The increasing concentration of ownership and control by a minority class has tended to restrict individual initiative and responsibility. It has weakened the “self”, and stifled creativity. People have become atomised, mere cogs in a wheel, after rushing hither and thither for no apparent reason other than toiling on behalf of an employer, real or abstract. They have become alienated.

 

Originally, alienation meant insanity. Nowadays, it means estrangement or loss. Isolated. Alienation in production has led to individual powerlessness, and to a general feeling of isolation and frustration. Workers today have become alienated and estranged from their livelihood, from the very things that they have produced, and from their fellow workers; indeed, even from themselves.

 

Modern capitalism has completely changed our attitude to work. As previously noted, the last thing many of us want to do is get up in the morning (and particularly after a weekend of “freedom”) and go to “work”. It has destroyed craftsmanship and a joy in work. Often, it has become merely compulsive. Of course, what we really mean is not work at all, but employment. It is not surprising, therefore, that many workers become stressed and/or ill. So-called middle-class managers (who are themselves generally also members of the working class) often suffer the most from mental and physical strain, although they often underestimate the effects they have on other workers (Observer, 16 May).

 

Bureaucratic or Democratic Control?

Generally, our jobs are repetitive, uninteresting and, from our viewpoint, purposeless. We have little or no control over what we do, or what we produce.
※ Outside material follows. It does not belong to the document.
Calculated properties

A $\mathrm{v_{Ti}}^{0}$ center in cubic TiNi$_{5}$ (F-43m) (24-atom supercell) was studied in DFT (LDA), where its density of electronic states g(E) within roughly 0.4 eV on either side of the Fermi level equals 1.344 states/eV per atom. The (001) surface of monoclinic ZrO$_{2}$ (P2$_{1}$/c) (8.0 Å thick film) was studied in DFT-PBE, where its conduction band minimum below the vacuum level equals 3.18 eV. As measured, ZrO2 (phase not stated) has an electron affinity of 2.4 eV. Within DFT-PBEsol, a $\mathrm{Zr_{i}}^{0}$ center in alpha-Zr (P6$_{3}$/mmc) (36-atom supercell) is found to have a largest host-atom relaxation distance of 0.416 Å. Within RPBE, the (100) surface of orthorhombic VIrO$_{4}$ (Cmmm) (6.3 Å thick film) is found to have a WF of 5.83 eV. The (100) surface of CaRuO3 (Pnma) (8.3 Å film) was studied in DFT-PBEsol, where its average distance from each atom to its closest neighbor equals 1.999 Å, its distance between the top and bottom atomic planes of the slab equals 7.482 Å and its minimum nearest-neighbour distance equals 1.838 Å. Within DFT-PBEsol, a $\mathrm{Al_{Ti}}$ center in cubic TiSnO$_{4}$ (F-43m) (1 out of 4) is found to have a cell parameter a of 8.567 Å, a mean dopant-site bond length (CN = 4) of 1.737 Å and a relative variation of the volume per atom of -1.398 %. monoclinic Al$_{3}$Ga$_{3}$As$_{4}$Sb$_{2}$ (Cm) was studied in SCAN (remark: doubtful: it includes the strain energy of another functional's geometry), where its enthalpy of formation equals -0.35 eV/atom. Within DFT-PBEsol, AgCu2Sn (Cmcm) is found to have a density of electronic states g(E) within roughly 0.4 eV on either side of the Fermi level of 0.283 states/eV per atom. Within r2SCAN+D3(BJ), a $\mathrm{Br_{Se}}$ center in orthorhombic WMo$_{3}$S$_{6}$Se$_{2}$ (Pmm2) (1 out of 4) is found to have a substitutional energy of 1.11 eV. A $\mathrm{Ga_{Si}}$ center (next to 5 Si and 5 W) in orthorhombic TaW$_{3}$Si$_{8}$ (Fmmm) (1 out of 16) was studied in DFT (r2SCAN), where its density of electronic states g(E) within roughly 0.4 eV on either side of the Fermi level equals 0.237 states/eV per atom. The (001) surface of rock-salt NbC (Fm-3m) (9.0 Å film) was studied in DFT-PBEsol, where its density of electronic states g(E) within roughly 0.2 eV on either side of the Fermi level equals 0.415 states/eV per atom. A $\mathrm{v_{Hg}}^{0}$ center in tetragonal Mg$_{6}$HgSn (P4/mmm) (32-atom supercell) was studied in DFT-PBE, where its average displacement of first-nearest-neighbor atoms away from the defect site equals 0.011 Å and its largest host-atom relaxation distance equals 0.058 Å. Within DFT-PBE, an isolated sheet of CrOCl is found to have a cell parameter a of 3.209 Å, a unit-cell edge length b of 3.882 Å, an average distance from each atom to its closest neighbor of 2.106 Å, a vertical distance between the top and bottom atoms of 5.099 Å and a mean Cr–neighbor distance (4 nearest neighbors) of 2.016 Å. Within DFT (r2SCAN), a $\mathrm{Tl_{Sn}}$ center in orthorhombic ordered Sn$_{0.125}$Ge$_{0.875}$ (Amm2) (1 out of 4) is found to have a cell parameter a of 4.080 Å, a unit-cell edge length b of 8.204 Å, a c of 11.67 Å, a mean dopant-site bond length (CN = 4) of 2.602 Å and a relative variation of the volume per atom of 0.277 %. cubic Zn$_{3}$As$_{2}$P$_{4}$ (P-43m) was studied in DFT (r2SCAN), where its calculated bandgap equals 0.00 eV. The (11-20) surface of trigonal ordered Cd$_{0.5}$Zn$_{0.5}$S (P3m1) (7.9 Å thick film) was studied in MS2, where its ionization energy equals 6.30 eV. trigonal Ge$_{2}$Sn (P-3m1) was studied in DFT-PBEsol, where its density of electronic states g(E) within roughly 0.4 eV on either side of the Fermi level equals 0.172 states/eV per atom. A $\mathrm{Ni_{Fe}}$ center in tetragonal SrFeCO$_{2}$ (P4/mmm) (1 out of 6) was studied in DFT-PBE, where its substitutional energy equals 1.17 eV. The (100) surface of monoclinic RuNiGeSi (P2$_{1}$) (9.4 Å thick film) was studied in DFT-PBE, where its surface energy σ equals 1.48 J m⁻². Within HSE06@PBE, an isolated sheet of orthorhombic Ge$_{2}$PBr (Pmn2$_{1}$) (2-layer stack) is found to have a calculated bandgap of 1.63 eV. rhombohedral Ca$_{3}$MgTe$_{8}$ (R-3) was studied in DFT-PBE, where its calculated bandgap equals 1.70 eV. A $\mathrm{v_{Mg}}^{0}$ center (site 2 of 2) in orthorhombic CaMg$_{3}$H$_{8}$ (Immm) (relative to the pure elements, supercell of 24 atoms) was studied in optB86b-vdW (remark: doubtful: it includes the strain energy of another functional's geometry), where its defect formation enthalpy ΔH$_{f}$ equals 3.32 eV. chalcopyrite CdGeAs2 (I-42d) was studied in DFT (LDA), where its enthalpy of formation equals -0.06 eV/atom. Measurements on it find a formation enthalpy of -64.8 kJ/mol. A $\mathrm{C_{N}}$ center in δ-HfN (1 out of 16) was studied in DFT-PBE, where its cell parameter a equals 4.549 Å, its mean dopant-site bond length (CN = 6) equals 2.255 Å and its relative variation of the volume per atom equals 0.465 %.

In fact, the division of labour is now so extreme that none of us ever makes a complete article. Indeed, many workers ever actually see the finished produce.

 

An important aspect of modern society is bureaucratisation. Capitalism has become increasingly bureaucratic. This applies to industry, the state and many other non-state institutions. Capitalism is largely organised by bureaucrats. And the bureaucrat’s relationship to people is one of almost complete alienation. It is largely impersonal. It affects not just industry and employment, but such voluntary organisations as trade unions and reformist political parties (and even revolutionary ones).

 

Capitalism is not really democratic. At best in a country such as Britain, a certain amount of limited democracy has been achieved over the last 150 years or so. But that is all. Capitalism rules. Money rules.

 

Unfortunately, however, most people are not aware of the prevailing alienation, domination and lack of real democratic control within capitalism. Most people accept, with reservations, the world as it is. Some reject, and even demonstrate against, certain aspects of present society. Workers struggle against the effects of exploitation and the wages system. But little else. They do not reject capitalism as such

 

Freedom?

The last sentence of our principles declares our determination to end, as speedily as possible, the present system, which deprives the working class of the “fruits of their labour”, and “that poverty may give place to comfort, privilege to equality and slavery to freedom”. This is not wishful thinking.

 

Freedom from capitalism, with its apprehension, stress, illness, reported in the Observer cited above, cannot be attained by a few in a vast sea of alienation, and unfreedom. The emancipation of one necessitates the emancipation of all, of society as a whole, and by a majority. It must be the conscious aim of the mass of society; although each person, however, will have to achieve her or his own mental revolution first. Only then will private ownership of the means of life be converted into common ownership and democratic control, and government over people be replaced by an administration of things. It will not be easy. But necessary.